Client of Friendli Suite.

These details have not been verified by PyPI

Project links

Project description

Friendli Logo

Supercharge Generative AI Serving with Friendli 🚀

The Friendli Client offers convenient interface to interact with endpoint services provided by Friendli Suite, the ultimate solution for serving generative AI models. Designed for flexibility and performance, it supports both synchronous and asynchronous operations, making it easy to integrate powerful AI capabilities into your applications.

Installation

To get started with Friendli, install the client package using pip:

pip install friendli-client

[!IMPORTANT] You must set FRIENDLI_TOKEN environment variable before initializing the client instance with client = Friendli(). Alternatively, you can provide the value of your personal access token as the token argument when creating the client, like so:
from friendli import Friendli

client = Friendli(token="YOUR PERSONAL ACCESS TOKEN")

Friendli Serverless Endpoints

Friendli Serverless Endpoint offer a simple, click-and-play interface for accessing popular open-source models like Llama 3.1. With pay-per-token billing, this is ideal for exploration and experimentation.

To interact with models hosted by serverless endpoints, provide the model code you want to use in the model argument. Refer to the pricing table for a list of available model codes and their pricing.

from friendli import Friendli

client = Friendli()

chat_completion = client.chat.completions.create(
    model="meta-llama-3.1-8b-instruct",
    messages=[
        {
            "role": "user",
            "content": "Tell me how to make a delicious pancake",
        }
    ],
)
print(chat_completion.choices[0].message.content)

Friendli Dedicated Endpoints

Friendli Dedicated Endpoints enable you to run your custom generative AI models on dedicated GPU resources.

To interact with dedicated endpoints, provide the endpoint ID in the model argument.

import os
from friendli import Friendli

client = Friendli(
    team_id=os.environ["TEAM_ID"],  # If not provided, default team is used.
    use_dedicated_endpoint=True,
)

§ **PROBLEM**:
According to the Friendli Client page, which environment variable has to be set before the client instance is initialized with "client = Friendli()"? Please give its name only.

§ **DATA TO EXAMINE**:
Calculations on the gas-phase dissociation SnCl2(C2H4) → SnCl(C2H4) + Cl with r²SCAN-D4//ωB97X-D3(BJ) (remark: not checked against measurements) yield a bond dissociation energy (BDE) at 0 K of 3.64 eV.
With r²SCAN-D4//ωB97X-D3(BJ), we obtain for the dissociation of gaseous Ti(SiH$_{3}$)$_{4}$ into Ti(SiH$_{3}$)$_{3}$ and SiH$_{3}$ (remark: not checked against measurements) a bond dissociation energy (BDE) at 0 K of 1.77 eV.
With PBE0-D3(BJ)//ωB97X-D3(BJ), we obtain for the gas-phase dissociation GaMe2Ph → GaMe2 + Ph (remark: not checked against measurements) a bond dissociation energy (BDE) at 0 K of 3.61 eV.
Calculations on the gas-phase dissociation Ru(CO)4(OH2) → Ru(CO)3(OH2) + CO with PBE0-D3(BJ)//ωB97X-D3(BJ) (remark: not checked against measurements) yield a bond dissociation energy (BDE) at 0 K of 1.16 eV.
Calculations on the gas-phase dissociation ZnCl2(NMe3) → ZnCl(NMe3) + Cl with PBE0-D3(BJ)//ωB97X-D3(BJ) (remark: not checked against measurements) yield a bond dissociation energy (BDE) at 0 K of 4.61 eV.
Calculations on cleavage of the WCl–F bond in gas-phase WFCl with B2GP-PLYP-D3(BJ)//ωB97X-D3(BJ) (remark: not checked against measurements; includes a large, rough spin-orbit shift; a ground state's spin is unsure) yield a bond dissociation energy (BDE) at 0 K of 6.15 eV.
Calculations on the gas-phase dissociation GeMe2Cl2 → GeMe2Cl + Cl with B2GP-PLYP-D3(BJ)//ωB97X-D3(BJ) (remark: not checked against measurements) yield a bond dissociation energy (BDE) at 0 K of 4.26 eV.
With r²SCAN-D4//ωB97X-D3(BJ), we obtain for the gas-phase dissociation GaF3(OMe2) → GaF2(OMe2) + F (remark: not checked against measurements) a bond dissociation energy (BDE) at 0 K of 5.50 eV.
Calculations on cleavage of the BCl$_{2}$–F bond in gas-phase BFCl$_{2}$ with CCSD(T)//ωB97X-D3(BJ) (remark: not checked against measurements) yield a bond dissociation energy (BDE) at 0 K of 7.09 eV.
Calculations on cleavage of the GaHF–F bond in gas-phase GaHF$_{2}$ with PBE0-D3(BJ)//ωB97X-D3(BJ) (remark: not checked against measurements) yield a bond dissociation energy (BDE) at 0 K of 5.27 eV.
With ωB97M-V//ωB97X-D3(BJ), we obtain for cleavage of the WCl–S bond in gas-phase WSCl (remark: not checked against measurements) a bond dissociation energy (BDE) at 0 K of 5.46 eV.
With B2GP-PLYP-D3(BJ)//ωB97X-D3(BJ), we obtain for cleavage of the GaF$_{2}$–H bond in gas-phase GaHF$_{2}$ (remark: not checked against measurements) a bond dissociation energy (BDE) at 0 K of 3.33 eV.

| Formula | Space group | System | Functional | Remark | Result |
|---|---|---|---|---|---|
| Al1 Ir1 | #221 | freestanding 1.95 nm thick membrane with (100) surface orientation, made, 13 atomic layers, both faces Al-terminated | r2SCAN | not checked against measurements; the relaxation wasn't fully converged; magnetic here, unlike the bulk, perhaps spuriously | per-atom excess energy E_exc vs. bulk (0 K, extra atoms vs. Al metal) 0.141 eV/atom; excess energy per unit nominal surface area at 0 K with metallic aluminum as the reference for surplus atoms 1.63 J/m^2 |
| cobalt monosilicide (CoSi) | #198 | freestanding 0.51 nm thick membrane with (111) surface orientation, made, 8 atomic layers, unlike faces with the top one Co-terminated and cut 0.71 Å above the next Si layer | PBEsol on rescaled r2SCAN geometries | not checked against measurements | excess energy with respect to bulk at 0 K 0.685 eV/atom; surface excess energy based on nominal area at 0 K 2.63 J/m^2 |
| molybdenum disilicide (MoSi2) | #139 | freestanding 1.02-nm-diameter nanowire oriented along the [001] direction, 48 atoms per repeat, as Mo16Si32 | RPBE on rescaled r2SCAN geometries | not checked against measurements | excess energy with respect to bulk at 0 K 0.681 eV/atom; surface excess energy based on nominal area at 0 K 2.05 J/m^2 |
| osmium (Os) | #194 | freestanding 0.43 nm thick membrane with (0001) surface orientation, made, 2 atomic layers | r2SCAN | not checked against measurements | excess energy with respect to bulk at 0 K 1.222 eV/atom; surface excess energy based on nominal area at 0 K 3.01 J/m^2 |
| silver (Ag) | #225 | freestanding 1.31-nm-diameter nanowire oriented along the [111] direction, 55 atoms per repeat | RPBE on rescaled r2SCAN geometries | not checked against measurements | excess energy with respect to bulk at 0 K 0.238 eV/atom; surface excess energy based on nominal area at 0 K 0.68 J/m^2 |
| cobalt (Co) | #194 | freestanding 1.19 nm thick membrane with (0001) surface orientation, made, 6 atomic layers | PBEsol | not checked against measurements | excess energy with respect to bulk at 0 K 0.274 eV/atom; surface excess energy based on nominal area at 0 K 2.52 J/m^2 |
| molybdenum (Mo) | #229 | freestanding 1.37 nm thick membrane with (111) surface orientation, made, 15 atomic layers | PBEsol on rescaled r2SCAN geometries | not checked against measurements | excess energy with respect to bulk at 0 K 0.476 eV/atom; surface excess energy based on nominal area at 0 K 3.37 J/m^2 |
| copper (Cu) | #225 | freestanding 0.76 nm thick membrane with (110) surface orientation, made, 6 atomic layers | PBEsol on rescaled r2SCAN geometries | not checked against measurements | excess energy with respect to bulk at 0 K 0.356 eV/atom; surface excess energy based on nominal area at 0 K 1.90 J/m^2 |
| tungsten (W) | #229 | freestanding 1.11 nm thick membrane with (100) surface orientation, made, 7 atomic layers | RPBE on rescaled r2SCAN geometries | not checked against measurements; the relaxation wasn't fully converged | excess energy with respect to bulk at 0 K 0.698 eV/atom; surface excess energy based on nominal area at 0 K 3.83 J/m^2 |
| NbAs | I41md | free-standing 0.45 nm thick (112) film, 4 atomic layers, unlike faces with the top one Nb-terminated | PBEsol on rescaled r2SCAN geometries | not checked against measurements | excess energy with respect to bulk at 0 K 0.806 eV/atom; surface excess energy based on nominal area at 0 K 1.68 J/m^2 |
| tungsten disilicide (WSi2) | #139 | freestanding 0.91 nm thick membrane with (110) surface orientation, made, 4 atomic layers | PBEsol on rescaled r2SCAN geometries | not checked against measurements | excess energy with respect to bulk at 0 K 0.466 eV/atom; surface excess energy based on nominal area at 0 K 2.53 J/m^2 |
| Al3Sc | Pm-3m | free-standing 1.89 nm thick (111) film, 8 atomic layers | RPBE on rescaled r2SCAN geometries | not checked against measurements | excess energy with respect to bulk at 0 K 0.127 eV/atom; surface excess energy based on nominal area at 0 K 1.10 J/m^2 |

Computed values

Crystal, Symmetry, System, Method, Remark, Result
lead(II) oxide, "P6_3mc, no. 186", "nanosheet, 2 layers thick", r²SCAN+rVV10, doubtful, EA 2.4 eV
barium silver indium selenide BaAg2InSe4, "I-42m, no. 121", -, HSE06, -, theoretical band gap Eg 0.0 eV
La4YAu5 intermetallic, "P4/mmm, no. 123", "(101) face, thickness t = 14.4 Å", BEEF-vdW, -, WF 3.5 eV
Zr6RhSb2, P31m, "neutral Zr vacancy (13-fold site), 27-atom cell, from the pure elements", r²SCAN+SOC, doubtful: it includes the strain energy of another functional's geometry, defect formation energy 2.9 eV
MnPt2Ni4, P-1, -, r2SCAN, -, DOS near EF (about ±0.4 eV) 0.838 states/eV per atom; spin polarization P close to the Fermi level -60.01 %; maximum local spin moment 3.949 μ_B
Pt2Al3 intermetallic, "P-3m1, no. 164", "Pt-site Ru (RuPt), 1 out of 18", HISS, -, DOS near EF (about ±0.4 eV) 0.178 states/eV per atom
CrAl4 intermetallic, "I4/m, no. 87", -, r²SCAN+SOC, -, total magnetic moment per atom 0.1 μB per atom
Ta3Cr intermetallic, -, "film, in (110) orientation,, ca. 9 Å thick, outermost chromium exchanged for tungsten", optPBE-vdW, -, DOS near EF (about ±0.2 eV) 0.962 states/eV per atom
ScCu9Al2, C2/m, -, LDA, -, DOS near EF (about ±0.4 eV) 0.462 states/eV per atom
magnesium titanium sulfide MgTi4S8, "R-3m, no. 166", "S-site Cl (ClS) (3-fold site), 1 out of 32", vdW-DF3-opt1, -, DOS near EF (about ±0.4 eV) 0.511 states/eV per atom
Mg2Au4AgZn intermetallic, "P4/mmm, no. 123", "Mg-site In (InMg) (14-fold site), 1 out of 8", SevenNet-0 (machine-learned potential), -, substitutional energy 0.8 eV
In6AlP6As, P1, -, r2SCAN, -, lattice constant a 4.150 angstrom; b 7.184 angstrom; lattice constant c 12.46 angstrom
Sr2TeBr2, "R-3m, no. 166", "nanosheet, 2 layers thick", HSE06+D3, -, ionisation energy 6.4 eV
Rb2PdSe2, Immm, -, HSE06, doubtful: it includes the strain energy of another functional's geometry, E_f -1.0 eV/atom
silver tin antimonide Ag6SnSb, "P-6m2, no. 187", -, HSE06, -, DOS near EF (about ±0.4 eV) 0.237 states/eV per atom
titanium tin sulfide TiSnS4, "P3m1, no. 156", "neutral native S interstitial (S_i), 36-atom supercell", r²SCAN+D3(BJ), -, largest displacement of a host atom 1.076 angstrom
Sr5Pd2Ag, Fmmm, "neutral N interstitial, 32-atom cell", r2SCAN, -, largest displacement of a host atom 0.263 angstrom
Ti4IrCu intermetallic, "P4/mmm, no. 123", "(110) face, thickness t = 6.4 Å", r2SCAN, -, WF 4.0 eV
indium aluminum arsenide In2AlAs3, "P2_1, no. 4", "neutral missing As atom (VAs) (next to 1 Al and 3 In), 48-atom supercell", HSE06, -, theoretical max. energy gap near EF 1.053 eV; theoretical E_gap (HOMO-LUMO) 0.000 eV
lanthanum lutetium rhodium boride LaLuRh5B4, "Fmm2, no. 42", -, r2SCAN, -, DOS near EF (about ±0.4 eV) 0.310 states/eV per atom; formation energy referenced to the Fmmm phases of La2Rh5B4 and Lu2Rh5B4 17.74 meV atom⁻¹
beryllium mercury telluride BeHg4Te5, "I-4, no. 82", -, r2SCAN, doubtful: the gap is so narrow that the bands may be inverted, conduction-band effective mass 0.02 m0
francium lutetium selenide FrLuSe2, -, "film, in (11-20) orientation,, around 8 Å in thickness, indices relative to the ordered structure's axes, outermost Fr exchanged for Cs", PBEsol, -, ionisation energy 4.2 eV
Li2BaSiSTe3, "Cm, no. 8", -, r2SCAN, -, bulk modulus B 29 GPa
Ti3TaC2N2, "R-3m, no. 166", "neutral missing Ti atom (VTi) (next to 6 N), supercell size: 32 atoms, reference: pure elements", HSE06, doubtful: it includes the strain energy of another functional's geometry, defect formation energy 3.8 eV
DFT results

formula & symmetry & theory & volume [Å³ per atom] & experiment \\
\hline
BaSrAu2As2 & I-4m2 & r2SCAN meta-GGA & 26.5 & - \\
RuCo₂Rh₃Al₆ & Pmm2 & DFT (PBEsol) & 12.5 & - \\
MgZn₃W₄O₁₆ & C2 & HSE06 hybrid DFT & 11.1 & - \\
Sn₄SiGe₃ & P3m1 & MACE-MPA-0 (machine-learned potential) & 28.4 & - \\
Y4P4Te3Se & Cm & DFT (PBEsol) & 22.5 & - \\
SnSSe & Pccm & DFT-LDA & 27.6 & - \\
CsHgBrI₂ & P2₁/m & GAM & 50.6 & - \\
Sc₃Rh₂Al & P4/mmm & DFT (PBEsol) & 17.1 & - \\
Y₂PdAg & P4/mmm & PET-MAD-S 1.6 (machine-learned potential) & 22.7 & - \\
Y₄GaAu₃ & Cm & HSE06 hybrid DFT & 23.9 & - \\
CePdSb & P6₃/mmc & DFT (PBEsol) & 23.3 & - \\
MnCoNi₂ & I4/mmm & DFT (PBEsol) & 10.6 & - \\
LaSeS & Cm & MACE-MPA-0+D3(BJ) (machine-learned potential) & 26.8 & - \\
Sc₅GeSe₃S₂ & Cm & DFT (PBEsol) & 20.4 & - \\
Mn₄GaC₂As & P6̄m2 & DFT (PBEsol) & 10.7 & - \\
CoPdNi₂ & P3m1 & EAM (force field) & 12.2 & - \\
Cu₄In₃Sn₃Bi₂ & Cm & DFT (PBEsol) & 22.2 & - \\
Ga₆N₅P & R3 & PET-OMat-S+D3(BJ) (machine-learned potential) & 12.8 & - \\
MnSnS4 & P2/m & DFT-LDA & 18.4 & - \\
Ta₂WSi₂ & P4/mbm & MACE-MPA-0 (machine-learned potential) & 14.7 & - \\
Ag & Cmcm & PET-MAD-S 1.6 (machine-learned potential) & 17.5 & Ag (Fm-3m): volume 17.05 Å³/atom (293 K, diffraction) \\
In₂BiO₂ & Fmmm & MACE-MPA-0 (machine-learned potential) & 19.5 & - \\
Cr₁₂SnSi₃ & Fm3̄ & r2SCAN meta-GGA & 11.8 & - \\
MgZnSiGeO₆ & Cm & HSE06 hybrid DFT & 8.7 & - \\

§ **ANSWER SECTION**:
FRIENDLI_TOKEN